-------- SOURCE TEXT

In a decision that renders this production more like an episode of Love Island (with its insistently titillating emphasis on copulation and conflict), Milner opted to discard Byron’s brilliant cannibalism episode. Perhaps he felt that the killing and eating of the hapless Pedro might put his audience off. Certainly, it doesn’t exactly lend itself to light-hearted ditties and dances – though I imagine the Monty Python team would have been able to make it work. Anyway, I digress.
The curtain rises
on a sea-cave, with a half-naked and unconscious Juan watched over by two
beautiful oriental women. It is worth noting that Milner’s Haidee is far more
insipid and his Zoe far more caustic than their Byronic counterparts, as the
playwright transforms these characters into the stock dramatic figures of the
buxom innocent and shrewish servant, playing to the less-refined tastes of his
When Haidee, who suffers none of the issues with language barriers which render the progression of Byron’s island romance so protracted, offers her person and her wealth to Juan, our hero is all offended aristocratic dignity at the thought of so ‘low’ a connection. His outrage is conveyed in a series of asides to the audience, and it is easy to imagine Laura Honey in her male guise hamming it up:
Juan: Have I the honour then of addressing a princess in her own right, was your father a monarch? Haidee: At least, at home his will was absolute, here he dwelt, and none dared here resist his pleasure: but at most ties he dwelt upon the sea, and brought such treasures thence. Juan: Aye, I understand – contraband, smuggler upon a large scale. (Aside.)Tea. Tobacco. Haidee: And conquered ships, and brought home many captives. Juan: (Aside.)Oh, pirates and cut-throats to boot! This is a creditable connection. Haidee: He died at sea! Juan: (Aside.)Hung at the yard-arm! (II.i)
In a peculiar way,
however, I find this scene more realistic than Byron’s idealised scene of
immediate and improbable romance. As Haidee continues to enumerate her own charms,
including great wealth, our Juan is revealed to be financially, as well as
sexually, shameless. ‘I’m in a good thing!’ he exclaims at last, sweeping
Haidee into his arms and taking her up on all of her offers.
The curtain drops on this touching scene and on wander a group of rollicking sailors bellowing sea-chanties. Their leader, Lambro, appears and we learn that – surprise, surprise – he has not drowned but merely been blown off course. He and his piratical band wander off the stage and the curtain rises once more to display Zoe and a drunken slave, Cyrus, in a ribald scene carefully calculated to appeal to the coarse, jingoistic humour of Milner’s audience:
Cyrus: Well missee Zoe, what you think of all dis fine affair? What do you tink of your misses and of our new massa? Dim diblish hansom, and they like you and me. Zoe: I think that she is mad! Cyrus: As for me, missee, poor black man, me niber tink not at all, it enough for him to workee, workee, when cross old massa make him, and now it enough for him to drinkee, drinkee, now young massa giv him holiday, him very fine man. (II.ii)

----------------

### PROBLEM TO SOLVE:
According to the source text, which episode of Byron's did Milner choose to discard?

-------- DATA

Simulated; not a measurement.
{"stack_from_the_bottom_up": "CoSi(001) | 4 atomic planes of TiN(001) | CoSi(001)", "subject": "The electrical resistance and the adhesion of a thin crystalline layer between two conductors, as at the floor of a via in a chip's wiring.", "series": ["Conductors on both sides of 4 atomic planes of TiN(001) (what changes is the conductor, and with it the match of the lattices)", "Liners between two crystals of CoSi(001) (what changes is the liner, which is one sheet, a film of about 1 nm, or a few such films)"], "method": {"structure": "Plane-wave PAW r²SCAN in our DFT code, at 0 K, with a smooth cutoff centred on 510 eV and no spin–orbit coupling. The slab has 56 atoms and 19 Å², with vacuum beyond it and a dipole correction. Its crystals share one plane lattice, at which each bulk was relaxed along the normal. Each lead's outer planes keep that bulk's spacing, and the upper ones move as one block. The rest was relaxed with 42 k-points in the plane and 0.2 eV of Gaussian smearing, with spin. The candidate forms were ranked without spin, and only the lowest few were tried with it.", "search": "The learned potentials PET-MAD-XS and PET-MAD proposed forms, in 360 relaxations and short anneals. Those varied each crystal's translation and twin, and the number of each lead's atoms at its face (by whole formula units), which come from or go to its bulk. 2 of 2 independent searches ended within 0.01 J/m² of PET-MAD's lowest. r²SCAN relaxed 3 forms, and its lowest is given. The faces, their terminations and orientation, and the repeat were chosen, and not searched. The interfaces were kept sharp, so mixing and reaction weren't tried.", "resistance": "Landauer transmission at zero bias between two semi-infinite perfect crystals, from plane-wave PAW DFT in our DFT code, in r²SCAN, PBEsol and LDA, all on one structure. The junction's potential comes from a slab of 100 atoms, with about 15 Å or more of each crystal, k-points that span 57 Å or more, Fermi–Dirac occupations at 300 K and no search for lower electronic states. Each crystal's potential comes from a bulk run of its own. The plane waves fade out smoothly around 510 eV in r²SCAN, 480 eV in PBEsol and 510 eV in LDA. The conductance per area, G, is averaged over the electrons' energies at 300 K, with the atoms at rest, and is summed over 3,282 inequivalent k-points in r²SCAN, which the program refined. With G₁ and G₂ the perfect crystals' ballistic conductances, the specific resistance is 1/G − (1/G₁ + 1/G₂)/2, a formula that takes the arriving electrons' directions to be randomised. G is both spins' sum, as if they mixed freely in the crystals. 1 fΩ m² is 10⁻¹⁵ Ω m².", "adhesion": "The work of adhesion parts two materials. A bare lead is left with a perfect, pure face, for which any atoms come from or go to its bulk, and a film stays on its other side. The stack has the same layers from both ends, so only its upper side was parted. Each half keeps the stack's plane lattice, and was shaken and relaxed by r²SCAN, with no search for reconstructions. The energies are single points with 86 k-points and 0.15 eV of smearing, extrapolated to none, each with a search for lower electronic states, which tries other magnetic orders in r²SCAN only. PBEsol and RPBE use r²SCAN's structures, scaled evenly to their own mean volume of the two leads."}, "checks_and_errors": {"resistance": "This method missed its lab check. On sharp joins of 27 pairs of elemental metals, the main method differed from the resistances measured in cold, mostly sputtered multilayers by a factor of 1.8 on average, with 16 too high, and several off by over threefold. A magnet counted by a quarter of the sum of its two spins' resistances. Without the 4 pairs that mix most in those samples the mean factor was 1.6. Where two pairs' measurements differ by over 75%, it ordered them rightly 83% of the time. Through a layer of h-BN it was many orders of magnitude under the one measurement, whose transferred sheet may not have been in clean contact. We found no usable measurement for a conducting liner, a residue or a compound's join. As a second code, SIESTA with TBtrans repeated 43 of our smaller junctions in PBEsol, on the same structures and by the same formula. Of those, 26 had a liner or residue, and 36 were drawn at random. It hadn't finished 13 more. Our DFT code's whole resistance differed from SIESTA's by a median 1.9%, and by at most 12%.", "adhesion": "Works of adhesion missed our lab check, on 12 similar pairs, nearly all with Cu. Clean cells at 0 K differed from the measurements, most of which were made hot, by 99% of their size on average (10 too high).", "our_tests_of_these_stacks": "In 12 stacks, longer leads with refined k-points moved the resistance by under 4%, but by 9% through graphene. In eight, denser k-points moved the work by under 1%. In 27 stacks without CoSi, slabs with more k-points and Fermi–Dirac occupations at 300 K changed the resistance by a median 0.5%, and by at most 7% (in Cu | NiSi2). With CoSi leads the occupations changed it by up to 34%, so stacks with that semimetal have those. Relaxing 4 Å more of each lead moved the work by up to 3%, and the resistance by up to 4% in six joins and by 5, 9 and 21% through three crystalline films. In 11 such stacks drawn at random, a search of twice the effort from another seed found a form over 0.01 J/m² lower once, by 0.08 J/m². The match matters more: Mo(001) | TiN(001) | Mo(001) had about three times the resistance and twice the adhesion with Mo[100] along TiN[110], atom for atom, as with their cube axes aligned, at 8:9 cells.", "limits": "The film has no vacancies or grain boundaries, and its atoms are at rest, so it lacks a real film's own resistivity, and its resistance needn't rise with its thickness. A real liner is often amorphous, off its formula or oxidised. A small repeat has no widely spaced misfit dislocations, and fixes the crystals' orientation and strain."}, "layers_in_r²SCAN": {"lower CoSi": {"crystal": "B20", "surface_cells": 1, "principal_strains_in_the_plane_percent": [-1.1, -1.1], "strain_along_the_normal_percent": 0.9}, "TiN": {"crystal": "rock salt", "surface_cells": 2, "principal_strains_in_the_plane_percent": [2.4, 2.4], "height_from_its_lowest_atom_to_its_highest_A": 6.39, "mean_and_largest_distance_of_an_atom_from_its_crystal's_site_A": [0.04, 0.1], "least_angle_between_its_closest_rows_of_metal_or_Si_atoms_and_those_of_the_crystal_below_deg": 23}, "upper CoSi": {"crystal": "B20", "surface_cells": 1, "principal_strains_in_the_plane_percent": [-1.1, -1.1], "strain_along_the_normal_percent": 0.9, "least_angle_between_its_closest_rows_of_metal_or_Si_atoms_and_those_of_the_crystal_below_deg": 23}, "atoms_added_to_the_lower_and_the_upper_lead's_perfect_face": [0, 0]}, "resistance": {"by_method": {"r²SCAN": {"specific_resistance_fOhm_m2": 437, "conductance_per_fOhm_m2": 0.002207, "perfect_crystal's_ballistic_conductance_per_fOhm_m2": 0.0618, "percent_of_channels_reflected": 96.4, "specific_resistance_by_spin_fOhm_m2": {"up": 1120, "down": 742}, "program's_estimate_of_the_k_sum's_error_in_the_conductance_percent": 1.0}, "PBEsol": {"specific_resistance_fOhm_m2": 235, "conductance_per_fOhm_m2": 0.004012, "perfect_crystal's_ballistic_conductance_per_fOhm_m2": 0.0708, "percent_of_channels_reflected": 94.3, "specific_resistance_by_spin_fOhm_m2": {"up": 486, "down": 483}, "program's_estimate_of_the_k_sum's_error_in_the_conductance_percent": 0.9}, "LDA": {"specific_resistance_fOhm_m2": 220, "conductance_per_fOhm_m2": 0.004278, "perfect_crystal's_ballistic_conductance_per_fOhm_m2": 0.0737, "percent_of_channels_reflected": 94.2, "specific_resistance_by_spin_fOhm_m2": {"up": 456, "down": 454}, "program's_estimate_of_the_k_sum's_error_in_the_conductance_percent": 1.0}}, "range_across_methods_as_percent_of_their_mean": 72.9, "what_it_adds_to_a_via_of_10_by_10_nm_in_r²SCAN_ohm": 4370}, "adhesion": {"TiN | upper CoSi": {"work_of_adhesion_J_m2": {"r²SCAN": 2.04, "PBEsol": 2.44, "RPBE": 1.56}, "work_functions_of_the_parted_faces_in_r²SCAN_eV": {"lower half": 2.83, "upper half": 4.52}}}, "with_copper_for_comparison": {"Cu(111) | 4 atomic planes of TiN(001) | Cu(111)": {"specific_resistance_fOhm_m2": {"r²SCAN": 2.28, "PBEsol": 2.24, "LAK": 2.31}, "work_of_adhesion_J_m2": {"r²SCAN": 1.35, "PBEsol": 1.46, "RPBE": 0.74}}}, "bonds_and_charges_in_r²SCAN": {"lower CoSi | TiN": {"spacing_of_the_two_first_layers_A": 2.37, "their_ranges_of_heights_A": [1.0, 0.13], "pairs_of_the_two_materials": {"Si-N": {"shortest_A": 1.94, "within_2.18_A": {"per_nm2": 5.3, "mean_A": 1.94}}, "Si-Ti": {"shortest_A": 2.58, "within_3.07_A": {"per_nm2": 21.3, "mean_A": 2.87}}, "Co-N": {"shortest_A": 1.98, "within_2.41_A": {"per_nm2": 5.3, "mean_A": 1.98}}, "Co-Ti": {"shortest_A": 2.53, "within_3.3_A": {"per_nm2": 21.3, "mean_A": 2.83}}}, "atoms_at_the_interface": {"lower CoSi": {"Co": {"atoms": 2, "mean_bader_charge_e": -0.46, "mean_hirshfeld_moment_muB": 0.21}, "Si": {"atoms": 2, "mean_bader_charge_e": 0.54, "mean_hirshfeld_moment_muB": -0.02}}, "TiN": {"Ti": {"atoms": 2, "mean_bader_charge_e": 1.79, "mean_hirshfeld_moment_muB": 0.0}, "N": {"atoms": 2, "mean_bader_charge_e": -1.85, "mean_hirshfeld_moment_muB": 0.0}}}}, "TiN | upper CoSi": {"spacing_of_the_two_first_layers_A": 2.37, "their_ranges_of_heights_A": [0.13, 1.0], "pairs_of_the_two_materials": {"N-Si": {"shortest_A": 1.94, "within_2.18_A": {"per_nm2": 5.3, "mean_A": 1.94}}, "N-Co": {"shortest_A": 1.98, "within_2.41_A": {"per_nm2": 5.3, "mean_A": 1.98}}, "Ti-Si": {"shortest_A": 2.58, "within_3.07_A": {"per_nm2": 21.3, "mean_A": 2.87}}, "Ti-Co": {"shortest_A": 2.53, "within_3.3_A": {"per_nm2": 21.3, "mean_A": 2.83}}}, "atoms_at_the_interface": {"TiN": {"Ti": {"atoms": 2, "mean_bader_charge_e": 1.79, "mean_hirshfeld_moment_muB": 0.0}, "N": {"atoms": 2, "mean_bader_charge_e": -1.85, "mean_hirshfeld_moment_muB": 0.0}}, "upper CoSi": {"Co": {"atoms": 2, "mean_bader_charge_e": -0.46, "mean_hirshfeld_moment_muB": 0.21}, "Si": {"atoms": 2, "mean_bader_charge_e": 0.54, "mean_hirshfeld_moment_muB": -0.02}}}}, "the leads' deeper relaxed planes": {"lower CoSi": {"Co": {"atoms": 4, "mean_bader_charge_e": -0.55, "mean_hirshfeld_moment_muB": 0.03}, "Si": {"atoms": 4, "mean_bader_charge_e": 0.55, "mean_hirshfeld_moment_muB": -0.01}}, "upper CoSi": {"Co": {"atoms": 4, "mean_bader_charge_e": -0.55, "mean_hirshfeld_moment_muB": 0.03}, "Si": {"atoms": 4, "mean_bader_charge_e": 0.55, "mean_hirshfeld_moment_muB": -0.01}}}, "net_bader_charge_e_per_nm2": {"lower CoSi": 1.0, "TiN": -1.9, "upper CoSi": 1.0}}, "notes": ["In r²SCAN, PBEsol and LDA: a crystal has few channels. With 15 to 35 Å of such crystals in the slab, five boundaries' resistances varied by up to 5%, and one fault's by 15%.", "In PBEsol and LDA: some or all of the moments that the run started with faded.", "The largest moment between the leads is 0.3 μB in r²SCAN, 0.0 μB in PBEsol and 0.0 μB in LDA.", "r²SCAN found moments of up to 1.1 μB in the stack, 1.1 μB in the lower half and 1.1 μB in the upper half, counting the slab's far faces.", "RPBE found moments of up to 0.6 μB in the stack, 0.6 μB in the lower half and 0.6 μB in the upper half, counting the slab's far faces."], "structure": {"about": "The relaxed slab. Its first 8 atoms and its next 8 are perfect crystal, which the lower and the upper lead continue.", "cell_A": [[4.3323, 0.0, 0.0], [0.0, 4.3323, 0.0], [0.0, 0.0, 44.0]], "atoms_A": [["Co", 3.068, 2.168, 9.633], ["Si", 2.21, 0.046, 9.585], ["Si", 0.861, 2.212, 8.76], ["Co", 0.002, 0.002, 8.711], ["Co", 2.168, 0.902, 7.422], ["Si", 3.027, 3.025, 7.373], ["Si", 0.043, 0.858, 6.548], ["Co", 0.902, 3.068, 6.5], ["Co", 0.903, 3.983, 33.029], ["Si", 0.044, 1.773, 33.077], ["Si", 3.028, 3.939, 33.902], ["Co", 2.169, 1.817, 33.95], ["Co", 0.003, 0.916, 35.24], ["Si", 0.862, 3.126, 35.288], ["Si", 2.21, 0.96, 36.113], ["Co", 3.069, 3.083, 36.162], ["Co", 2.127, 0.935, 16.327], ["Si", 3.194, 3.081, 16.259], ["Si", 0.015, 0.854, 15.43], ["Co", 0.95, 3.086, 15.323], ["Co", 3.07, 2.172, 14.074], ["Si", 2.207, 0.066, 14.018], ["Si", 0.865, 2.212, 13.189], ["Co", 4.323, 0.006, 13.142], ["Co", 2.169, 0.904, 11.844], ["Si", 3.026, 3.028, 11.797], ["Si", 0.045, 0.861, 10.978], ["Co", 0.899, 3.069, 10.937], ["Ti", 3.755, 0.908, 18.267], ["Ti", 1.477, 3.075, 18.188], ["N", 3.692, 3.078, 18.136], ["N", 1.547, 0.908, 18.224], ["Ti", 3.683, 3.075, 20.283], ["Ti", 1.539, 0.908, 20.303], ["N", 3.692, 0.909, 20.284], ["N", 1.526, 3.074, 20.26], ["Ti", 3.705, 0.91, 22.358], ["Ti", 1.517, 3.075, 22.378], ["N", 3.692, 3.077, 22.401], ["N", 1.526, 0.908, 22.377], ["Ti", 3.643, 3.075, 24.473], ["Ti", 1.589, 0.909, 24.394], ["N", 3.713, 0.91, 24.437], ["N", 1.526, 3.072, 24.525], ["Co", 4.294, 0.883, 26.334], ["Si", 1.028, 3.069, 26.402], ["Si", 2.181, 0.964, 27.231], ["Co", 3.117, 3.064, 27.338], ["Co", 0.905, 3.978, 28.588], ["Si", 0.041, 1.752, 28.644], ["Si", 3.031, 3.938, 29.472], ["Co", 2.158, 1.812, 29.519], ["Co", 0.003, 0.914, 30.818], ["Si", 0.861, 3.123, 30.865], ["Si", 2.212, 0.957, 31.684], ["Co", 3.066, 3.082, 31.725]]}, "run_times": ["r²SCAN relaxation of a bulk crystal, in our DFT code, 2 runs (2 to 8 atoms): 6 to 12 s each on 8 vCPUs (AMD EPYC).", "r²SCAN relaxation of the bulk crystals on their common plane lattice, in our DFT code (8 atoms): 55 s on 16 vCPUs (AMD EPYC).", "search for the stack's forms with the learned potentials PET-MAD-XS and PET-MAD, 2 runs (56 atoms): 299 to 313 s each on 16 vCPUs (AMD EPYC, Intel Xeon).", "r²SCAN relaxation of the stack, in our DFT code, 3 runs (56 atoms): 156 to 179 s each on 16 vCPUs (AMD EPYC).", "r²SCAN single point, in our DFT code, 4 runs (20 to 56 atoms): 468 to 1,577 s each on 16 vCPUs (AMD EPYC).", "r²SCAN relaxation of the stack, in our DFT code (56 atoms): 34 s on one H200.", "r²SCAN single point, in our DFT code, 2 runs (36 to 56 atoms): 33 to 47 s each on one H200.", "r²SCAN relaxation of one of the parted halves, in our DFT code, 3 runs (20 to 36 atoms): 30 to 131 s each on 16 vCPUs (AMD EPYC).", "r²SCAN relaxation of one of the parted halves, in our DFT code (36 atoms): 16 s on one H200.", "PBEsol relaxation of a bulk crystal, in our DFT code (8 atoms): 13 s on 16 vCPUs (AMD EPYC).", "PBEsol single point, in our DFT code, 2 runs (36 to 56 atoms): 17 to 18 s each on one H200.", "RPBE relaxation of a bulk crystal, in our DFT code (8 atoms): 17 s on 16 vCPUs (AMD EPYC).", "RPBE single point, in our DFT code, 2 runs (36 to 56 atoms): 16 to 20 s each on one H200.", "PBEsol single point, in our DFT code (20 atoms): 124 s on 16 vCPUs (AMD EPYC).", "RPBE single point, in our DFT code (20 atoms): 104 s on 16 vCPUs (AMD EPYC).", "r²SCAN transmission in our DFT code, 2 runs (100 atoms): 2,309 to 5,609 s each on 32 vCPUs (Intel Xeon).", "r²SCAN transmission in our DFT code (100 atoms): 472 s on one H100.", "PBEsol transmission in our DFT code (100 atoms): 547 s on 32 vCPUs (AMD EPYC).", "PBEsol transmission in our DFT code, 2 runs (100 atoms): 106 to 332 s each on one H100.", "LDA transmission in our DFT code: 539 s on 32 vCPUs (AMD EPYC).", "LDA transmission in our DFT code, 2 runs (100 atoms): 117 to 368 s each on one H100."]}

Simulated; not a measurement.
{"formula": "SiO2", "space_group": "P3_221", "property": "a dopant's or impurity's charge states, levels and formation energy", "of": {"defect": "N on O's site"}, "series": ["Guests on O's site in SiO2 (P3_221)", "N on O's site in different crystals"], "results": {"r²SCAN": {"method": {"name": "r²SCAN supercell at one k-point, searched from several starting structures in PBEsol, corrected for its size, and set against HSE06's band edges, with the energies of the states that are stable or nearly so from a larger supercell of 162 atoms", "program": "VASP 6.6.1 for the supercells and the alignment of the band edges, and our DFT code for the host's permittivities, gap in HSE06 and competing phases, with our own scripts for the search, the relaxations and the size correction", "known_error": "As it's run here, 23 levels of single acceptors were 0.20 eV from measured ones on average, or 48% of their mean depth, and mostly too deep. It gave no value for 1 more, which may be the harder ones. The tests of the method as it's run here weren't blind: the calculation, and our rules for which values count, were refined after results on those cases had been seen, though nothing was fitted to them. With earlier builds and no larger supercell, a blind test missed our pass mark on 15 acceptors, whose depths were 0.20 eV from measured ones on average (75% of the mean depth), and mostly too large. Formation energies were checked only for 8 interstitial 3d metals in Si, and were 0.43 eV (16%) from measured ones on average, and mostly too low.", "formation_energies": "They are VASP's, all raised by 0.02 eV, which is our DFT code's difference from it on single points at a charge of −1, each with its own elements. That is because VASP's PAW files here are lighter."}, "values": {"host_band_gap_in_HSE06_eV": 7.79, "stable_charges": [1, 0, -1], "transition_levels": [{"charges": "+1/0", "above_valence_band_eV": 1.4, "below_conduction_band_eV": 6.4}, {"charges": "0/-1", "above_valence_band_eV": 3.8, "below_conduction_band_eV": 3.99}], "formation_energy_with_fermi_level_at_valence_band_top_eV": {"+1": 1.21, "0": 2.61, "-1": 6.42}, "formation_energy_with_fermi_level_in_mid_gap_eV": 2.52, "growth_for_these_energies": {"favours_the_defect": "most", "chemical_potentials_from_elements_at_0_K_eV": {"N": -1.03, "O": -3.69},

----------------

### EXERCISE ANSWER:
The cannibalism episode.